…On the fifteenth day of this seventh month is the Festival of Sukkot, seven days for the L-RD. -Leviticus 23:34
The Festival of Sukkot begins on Tishri 15, the fifth day after Yom Kippur. It is quite a drastic transition, from one of the most solemn holidays in our year to one of the most joyous.
Sukkot is so unreservedly joyful that it is commonly referred to in Jewish prayer and literature as Z’man Simchateinu , the Season of our Rejoicing.
Sukkot is the last of the Shalosh R’galim (three pilgrimage festivals). Like Passover and Shavu’ot, Sukkot has a dual significance: historical and agricultural.
Sukkot commemorates the forty-year period during which the children of Israel were wandering in the desert, living in temporary shelters. Agriculturally, Sukkot is a harvest festival and is sometimes referred to as Chag Ha-Asif , the Festival of Ingathering.
The word “Sukkot” means “booths,” and refers to the temporary dwellings that we are commanded to live in during this holiday in memory of the period of wandering.

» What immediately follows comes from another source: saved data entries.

Relaxed structures: R-3m Y2C(10-14) on Cmcm ZrGe2(010)

1 cell of Y2C(10-14) on 2 of ZrGe2(010), with [1-210] along [001]; the film is strained by +4.2% and +3.1% in the plane and −6.5% along its normal. The learned potential PET-MAD placed the film on the substrate, for up to three pairs of terminations. DFT then relaxed up to 6 Å on each side of the interface, with the rest of the substrate held and the rest of the film rigid, and the same atoms of each slab alone.

The interface (5 C, 16 Ge, 10 Y and 8 Zr atoms), relaxed in r2SCAN+rVV10:
39
Lattice="3.7623 0 0 0 7.62 0 0 0 38.4" pbc="T T F"
Ge 2.824 0.004 6.813
Ge 0.939 1.903 6.789
Ge 2.824 3.814 6.813
Ge 0.939 5.713 6.789
Zr 2.82 1.9 9.101
Zr 2.82 5.71 9.101
Ge 0.939 3.805 9.59
Ge 0.939 7.615 9.59
Ge 2.822 0 11.442
Ge 2.822 3.81 11.442
Zr 0.941 1.905 12.167
Zr 0.941 5.715 12.167
Ge 0.941 0 14.346
Ge 0.941 3.81 14.346
Ge 2.822 1.905 14.356
Ge 2.822 5.715 14.356
Zr 2.822 3.808 16.528
Zr 2.822 7.617 16.517
Ge 0.941 1.892 17.31
Ge 0.941 5.724 17.331
Ge 2.822 1.892 19.122
Ge 2.822 5.697 19.157
Zr 0.942 3.798 19.545
Zr 0.942 7.604 19.684
Y 2.823 1.709 21.993
Y 2.823 5.894 22.004
C 0.942 7.604 21.957
Y 0.943 0.179 24.415
C 2.824 1.885 24.473
Y 0.943 3.539 24.461
Y 2.825 2.057 26.92
C 0.942 3.725 26.899
Y 2.822 5.399 26.88
Y 0.938 7.231 29.233
Y 0.94 3.87 29.347
C 2.816 5.566 29.325
C 0.929 7.456 31.617
Y 2.811 1.374 31.739
Y 2.818 5.776 31.706

The strained slab of R-3m Y2C(10-14) alone (5 C and 10 Y atoms), relaxed in r2SCAN+rVV10:
15
Lattice="3.7623 0 0 0 7.62 0 0 0 23.04" pbc="T T F"
Y 2.826 5.926 6.612
Y 2.826 1.553 6.683
C 0.945 7.487 6.762
Y 0.945 0.096 9.128
C 2.826 1.791 9.061
Y 0.945 3.502 9.076
Y 2.827 1.992 11.542
C 0.944 3.659 11.521
Y 2.824 5.334 11.502
C 2.818 5.5 13.947
Y 0.939 7.166 13.855
Y 0.942 3.805 13.969
C 0.931 7.391 16.239
Y 2.82 5.711 16.328
Y 2.813 1.309 16.361

The interface (5 C, 16 Ge, 10 Y and 8 Zr atoms), relaxed in r2SCAN+rVV10:
39
Lattice="3.7623 0 0 0 7.62 0 0 0 38.4" pbc="T T F"
Ge 2.821 1.904 6.526
Ge 2.821 5.714 6.526
Zr 0.938 -0.001 7.204
Zr 0.938 3.809 7.204
Ge 2.824 0 9.367
Ge 0.943 1.905 9.352
Ge 2.824 3.81 9.367
Ge 0.943 5.715 9.352
Zr 2.822 1.905 11.56
Zr 2.822 5.715 11.56
Ge 0.941 0 12.285
Ge 0.941 3.81 12.285
Ge 2.822 0 14.033
Ge 2.822 3.81 14.033
Zr 0.941 1.905 14.758
Zr 0.941 5.715 14.758
Ge 2.821 1.908 16.946
Ge 0.94 0.002 16.955
Ge 0.94 3.814 16.955
Ge 2.821 5.721 16.974
Zr 2.821 0.054 19.07
Zr 2.821 3.771 19.08
Ge 0.939 5.728 20.308
Ge 0.938 1.933 20.601
Y 2.819 4.074 22.158
Y 2.818 7.487 22.192
C 0.938 5.757 22.356
C 2.818 0.127 24.641
Y 0.938 5.986 24.639
Y 0.937 1.754 24.652
Y 2.819 0.252 27.103
C 0.936 1.92 27.082
Y 2.817 3.594 27.063
Y 0.932 5.426 29.416
Y 0.935 2.065 29.529
C 2.811 3.761 29.508
C 0.923 5.652 31.8
Y 2.812 3.972 31.889
Y 2.805 7.189 31.922

The interface (5 C, 16 Ge, 10 Y and 8 Zr atoms), relaxed in r2SCAN+rVV10:
39
Lattice="3.7623 0 0 0 7.62 0 0 0 38.4" pbc="T T F"
Ge 0.941 1.902 6.711
Ge 0.941 5.712 6.711
Zr 2.82 3.808 6.807
Zr 2.82 7.618 6.807
Ge 2.82 1.903 8.834
Ge 2.82 5.713 8.834
Zr 0.94 3.807 9.636
Zr 0.94 7.617 9.636
Ge 2.822 0 11.798
Ge 0.941 1.905 11.788
Ge 2.822 3.81 11.798
Ge 0.941 5.715 11.788
Zr 2.822 1.905 13.977
Zr 2.822 5.715 13.977
Ge 0.941 0 14.702
Ge 0.941 3.81 14.702
Ge 2.822 0.017 16.466
Ge 2.822 3.793 16.468
Zr 0.94 5.718 17.1
Zr 0.94 1.902 17.169
Ge 0.94 3.798 19.34
Ge 2.821 5.719 19.266
Ge 0.94 0.019 19.364
Ge 2.821 1.906 19.579
Y 2.821 4.132 21.758
Y 2.819 7.304 21.824
C 0.94 5.667 22.215
Y 0.938 1.636 24.421
Y 0.938 5.937 24.45
C 2.819 0.057 24.468
Y 2.817 3.499 26.845
Y 2.819 0.158 26.885
C 0.936 1.825 26.864
Y 0.932 5.332 29.198
Y 0.935 1.971 29.312
C 2.811 3.666 29.29
C 0.923 5.557 31.582
Y 2.812 3.877 31.671
Y 2.805 7.095 31.704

The Hebrew pronunciation of Sukkot is “Sue COAT,” but is often pronounced as in Yiddish, to rhyme with “BOOK us.” The name of the holiday is frequently translated “Feast of Tabernacles,” which,
like many translations of Jewish terms, isn’t very useful. This translation is particularly misleading, because the word “tabernacle” in the Bible refers to the portable Sanctuary in the desert,
a precursor to the Temple, called in Hebrew “mishkan.” The Hebrew word “sukkah” (plural: “sukkot”) refers to the temporary booths that people lived in, not to the Tabernacle.